■ **Passage for review**:
Content starts

Re: question about MOVE and COPY overwriting folders

You should feel free to fail any operation that you feel is inappropriate
for your repository.  WRT the semantics of depth COPY, RFC-3253 modifies
the definition of COPY to indicate that it overwrites the existing 
resource,
rather than deleting it first (for the reasons that you identify), so you
should feel free to implement COPY that way.  On the other hand, MOVE
with overwrite does delete the destination, so you should fail that 
operation
if you don't like that behavior.

Cheers,
Geoff

John wrote on 12/17/2004 06:23:01 PM:
> 
> Good afternoon, WebDAV wg.  I have a question about the interpretation
> of RFC 2518 -- I hope this is the right place to post it.  If there's
> a better list, please let me know, and I subjunctively would apologize
> for posting here.
> 
> I'm implementing a DAV server for a commercial product that exposes
> its content through various protocols, of which DAV is only one. 
> There is some concern that the DAV semantics for MOVE and COPY with
> the overwrite header set to T are too dangerious for our repository...

Content ends

■ **What you will do**: List, in order and in full, every sentence of the email about MOVE and COPY that stands between its subject line and the word "Cheers".

■ **Supplied information**:

Content starts

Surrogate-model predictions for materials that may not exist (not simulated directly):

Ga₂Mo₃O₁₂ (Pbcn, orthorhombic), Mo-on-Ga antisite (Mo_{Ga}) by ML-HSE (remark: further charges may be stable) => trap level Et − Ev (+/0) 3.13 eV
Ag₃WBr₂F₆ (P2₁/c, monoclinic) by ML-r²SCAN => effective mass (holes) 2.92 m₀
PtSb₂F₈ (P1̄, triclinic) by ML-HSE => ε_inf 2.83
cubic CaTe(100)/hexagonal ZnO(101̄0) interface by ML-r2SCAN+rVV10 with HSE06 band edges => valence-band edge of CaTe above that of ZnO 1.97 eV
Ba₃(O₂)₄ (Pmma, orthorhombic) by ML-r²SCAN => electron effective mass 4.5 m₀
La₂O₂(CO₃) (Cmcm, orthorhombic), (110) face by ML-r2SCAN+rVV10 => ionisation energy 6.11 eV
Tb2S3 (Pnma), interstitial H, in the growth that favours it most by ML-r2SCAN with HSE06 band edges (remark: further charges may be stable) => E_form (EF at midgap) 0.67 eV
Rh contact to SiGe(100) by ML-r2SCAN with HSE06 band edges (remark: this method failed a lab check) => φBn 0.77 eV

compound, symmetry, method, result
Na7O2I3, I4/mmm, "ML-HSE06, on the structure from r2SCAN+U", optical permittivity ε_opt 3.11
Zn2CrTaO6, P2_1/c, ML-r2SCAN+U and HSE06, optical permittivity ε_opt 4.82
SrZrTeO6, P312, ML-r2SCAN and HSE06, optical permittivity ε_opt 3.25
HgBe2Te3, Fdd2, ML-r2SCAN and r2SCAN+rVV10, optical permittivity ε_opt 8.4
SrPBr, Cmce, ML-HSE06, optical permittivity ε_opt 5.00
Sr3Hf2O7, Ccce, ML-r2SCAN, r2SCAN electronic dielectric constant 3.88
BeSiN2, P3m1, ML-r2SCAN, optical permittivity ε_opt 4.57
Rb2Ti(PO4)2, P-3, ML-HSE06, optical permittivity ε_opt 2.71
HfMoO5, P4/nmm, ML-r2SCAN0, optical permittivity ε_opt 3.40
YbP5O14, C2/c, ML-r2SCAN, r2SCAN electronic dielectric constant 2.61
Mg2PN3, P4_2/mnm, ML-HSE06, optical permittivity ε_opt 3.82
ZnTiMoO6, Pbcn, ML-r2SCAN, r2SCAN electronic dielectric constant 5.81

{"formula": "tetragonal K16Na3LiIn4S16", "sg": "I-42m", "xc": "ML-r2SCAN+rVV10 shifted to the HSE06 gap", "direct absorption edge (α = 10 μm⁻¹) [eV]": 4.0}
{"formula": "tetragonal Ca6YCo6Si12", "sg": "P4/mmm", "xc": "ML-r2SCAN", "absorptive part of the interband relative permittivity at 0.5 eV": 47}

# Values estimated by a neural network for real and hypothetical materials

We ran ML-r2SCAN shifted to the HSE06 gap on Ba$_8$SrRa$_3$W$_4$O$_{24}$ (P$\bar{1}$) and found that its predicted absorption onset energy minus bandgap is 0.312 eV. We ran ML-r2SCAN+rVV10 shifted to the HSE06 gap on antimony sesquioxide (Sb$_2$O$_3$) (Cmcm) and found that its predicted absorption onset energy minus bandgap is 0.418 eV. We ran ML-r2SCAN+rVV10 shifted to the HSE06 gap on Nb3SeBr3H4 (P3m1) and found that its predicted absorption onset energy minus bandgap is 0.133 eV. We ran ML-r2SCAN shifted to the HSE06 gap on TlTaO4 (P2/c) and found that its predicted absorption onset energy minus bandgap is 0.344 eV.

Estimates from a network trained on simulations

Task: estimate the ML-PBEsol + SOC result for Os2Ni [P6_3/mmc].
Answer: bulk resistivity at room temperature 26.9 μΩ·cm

Content ends

■ **Finished exercise**:
- You should feel free to fail any operation that you feel is inappropriate for your repository.
- WRT the semantics of depth COPY, RFC-3253 modifies the definition of COPY to indicate that it overwrites the existing resource, rather than deleting it first (for the reasons that you identify), so you should feel free to implement COPY that way.
- On the other hand, MOVE with overwrite does delete the destination, so you should fail that operation if you don't like that behavior.